9 Comments leave one →
  1. Tairy Greene permalink
    July 24, 2011 6:52 pm

    This was a great film. Easily one of my favorite superhero movies of the year.CGI of scrawny steve was amazing.
    With all these amazing characters competing for screen time in the Avengers movie, I hope the plot wont suffer.

  2. windi noel permalink
    July 25, 2011 8:58 am

    Ahh…makes me want to go see it as soon as possible! I am not a comic book geek at all, and honestly have never even read any of the comics, but I remember the characters from cartoons and such over the years. I have been enjoying the recent movies quite a lot, for the same reason you were mentioning here in the review. I remember the cheesy, silly cartoons, and seeing the characters brought to life and given real depth and seriousness is very cool. I have attempted to read comics, but something about the combination of the drawn story and the written story–where you have to read some and then look at the pictures to fill in the rest of the story just does not work in my head at all! It confuses my brain! hahaha It’s weird, I know!

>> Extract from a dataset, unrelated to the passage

DFT results

With LDA, we obtain for YIn2BiSeS3 (Pm) (remark: doubtful: the cells may differ in a second way, such as a distortion that only some of them made, so their differences needn't come from the stated change) a calculated band gap of 0.66 eV. Calculations on Hg3As2I2 (C2/m) (at 1 GPa) with vdW-DF2 yield a calculated band gap of 0.00 eV. Calculations on CaMn2P2 (P-3m1) (+1.5% uniaxial strain along [0001], other dimensions held) with HSE (remark: doubtful) yield an energy relative to the unstrained cell of 1.503 meV/atom and a uniaxial stress, positive in tension of 1.537 GPa. Calculations on ordered MoS0.75Se0.25Te (P3m1) (-1.6% biaxial strain in the (0001) plane) with r²SCAN+rVV10 yield a strain normal to the (0001) plane of 0.760 %. With HSE, we obtain for W2CoRu5 (I4/mmm) an elastic constant C33 of 493.8 GPa, an elastic constant C44 of 255.1 GPa, a highest zone-centre vibration of the computed cell of 280.4 cm⁻¹, a Poisson's ratio (Hill average) of 0.274, a longitudinal speed of sound in a polycrystal of 6.402 km/s and a transverse speed of sound in a polycrystal of 3.573 km/s. Calculations on ordered Sn1.25Si0.75C (P3m1) with HSEsol yield a calculated band gap of 0.00 eV. With r²SCAN, we obtain for Na2MgGeTe4 (I-4) (remark: doubtful: it relaxed to a cell whose proportions differ from the given one's by over 8%) a mean electron mass of 0.73 electron masses. Calculations on CuHg2GaS4 (I-4) with HSE yield a calculated smallest direct gap of 1.020 eV and a hole mass (harmonic mean over directions) of 0.295 m_e. Calculations on GaAl6P7 (R3m) with LDA yield a hole mass (harmonic mean over directions) of 0.344 m_e. Calculations on Au3Cu2 (Immm) with MVS yield a density of states within about 0.2 eV of the Fermi level of 0.251 states/eV per atom. With GGA-PBEsol, we obtain for CdInPSe (R3m) (-4.5% uniaxial strain along [0001], other dimensions held) an energy relative to the unstrained cell of 18.51 meV/atom and a uniaxial stress, positive in tension of -4.913 GPa. Calculations on ordered Hf0.5Zr1.5P (I4mm) with MACE-MPA-0 (machine-learned potential) (remark: without LO-TO splitting) yield a top optical phonon of 307 cm⁻¹. With r²SCAN, we obtain for YInS3 (R3c) an energy of formation of -1.56 eV per atom. With BEEF-vdW, we obtain for ScPt6Zn (P4/mmm) a volume of 15.9 Å³ per atom. Calculations on Ruddlesden–Popper Sr3Ti2O7 (I4/mmm) (-1.6% biaxial strain in the (001) plane) with rigid-ion Morse (force field) yield an energy relative to the unstrained cell of 4.712 meV/atom and a mean in-plane stress, positive in tension of -3.724 GPa. With LC-ωPBE, we obtain for In2O3 (C2/m) a volume of 11.9 Å³ per atom. When In2O3 (R-3c) is measured, the volume is 12.61 Å³/atom (diffraction). Calculations on 2H-WSe2 (+4.5% shear strain between [1-100] and [11-20]) with HSE06+D3 yield a mean distance to the nearest neighbour of 2.497 Å, a shortest distance from W to its first shell of neighbours of 2.497 Å and a longest distance from W to its first shell of neighbours of 2.532 Å. With WC, we obtain for NaGaI4 (I-4) a volume of 44.2 Å³ per atom. Calculations on L21 FeCo2Ge with r²SCAN (remark: without LO-TO splitting) yield a top optical phonon of 252 cm⁻¹. With WC, we obtain for CsGdO2 (P6_3/mmc) a largest spin moment on one atom of 6.902 μB. With DD-PBE0, we obtain for CsSnF2Br (Cm) (+1.5% uniaxial strain along [010], other dimensions held) a calculated smallest direct gap of 5.170 eV. Calculations on YPdAu4 (R3m) with HSE yield a density of states within about 0.2 eV of the Fermi level of 0.425 states/eV per atom. With rVV10, we obtain for Pb2CdO2I2 (C2/m) a hole mass (harmonic mean over directions) of 1.175 m_e, a shear modulus (Hill average) of 15.55 GPa, a Young's modulus (Hill average) of 40.51 GPa, a highest zone-centre vibration of the computed cell of 414.0 cm⁻¹, a Poisson's ratio (Hill average) of 0.303 and a longitudinal speed of sound in a polycrystal of 2.740 km/s. With HSE, we obtain for Y6WO12 (R-3) (-1.2% uniaxial strain along [0001]) a lattice constant a of 9.775 Å, a lattice constant c of 9.198 Å, a density of 5.951 g/cm³, a mean distance to the nearest neighbour of 2.087 Å, a shortest distance from W to its first shell of neighbours of 1.925 Å and a longest distance from W to its first shell of neighbours of 1.925 Å. In the lab, unstrained Y6WO12 (Fm-3m) shows a density of 6000 kg/m³, or 6 g/cm³. In the lab, unstrained Y6WO12 (R-3) shows a = 9.751, c = 9.309 Å (diffraction).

    Like Tairy, I am excited and a little scared about Avengers! So many great characters coming together for this movie, I worry that it’ll be kind of like the one X-men movie, where there were so many characters you couldn’t follow the plot at all. Do you think they will do more than one Avengers movie so we can get the real story? I hope so!

    • David J. Fowlie permalink*
      July 25, 2011 4:51 pm

      In regards to reading comics: I think it has to start at a young age. Once you become used to the medium early on, it’s easy. But, you’re not alone….my wife says she has the same problem. I dunno what the answer is, exept to just keep trying. There are great stories (in all genres, not just superheroes) told in graphic sequential form. As for “The Avengers”, I understand the concern for characters to get lost in the mix in a group ensemble, but if anyone can do it, writer/director Joss Whedon can. With his work on “Buffy, the Vampire Slayer” and “Firefly” and “Serenity”, he’s proven that he can handle on ensemble and make sure there’s enough room for several characters. I look at it this way, Iron Man and Thor have already had their movie (so they may not get “as much” focus) and now we will see Cap integrated into modern-day. We will also see how they will “handle” a new Hulk and S.H.I.E.L.D. in action for the first time, complete with the return of Black Widow and Hawkeye. We’ll have to wait till next may though. Still, it’s exciting because this is the first time anything like this has been done.

      it was announced that “Iron Man 3” would be released on May 3, 2013 with “Thor 2” coming out July 26, 2013.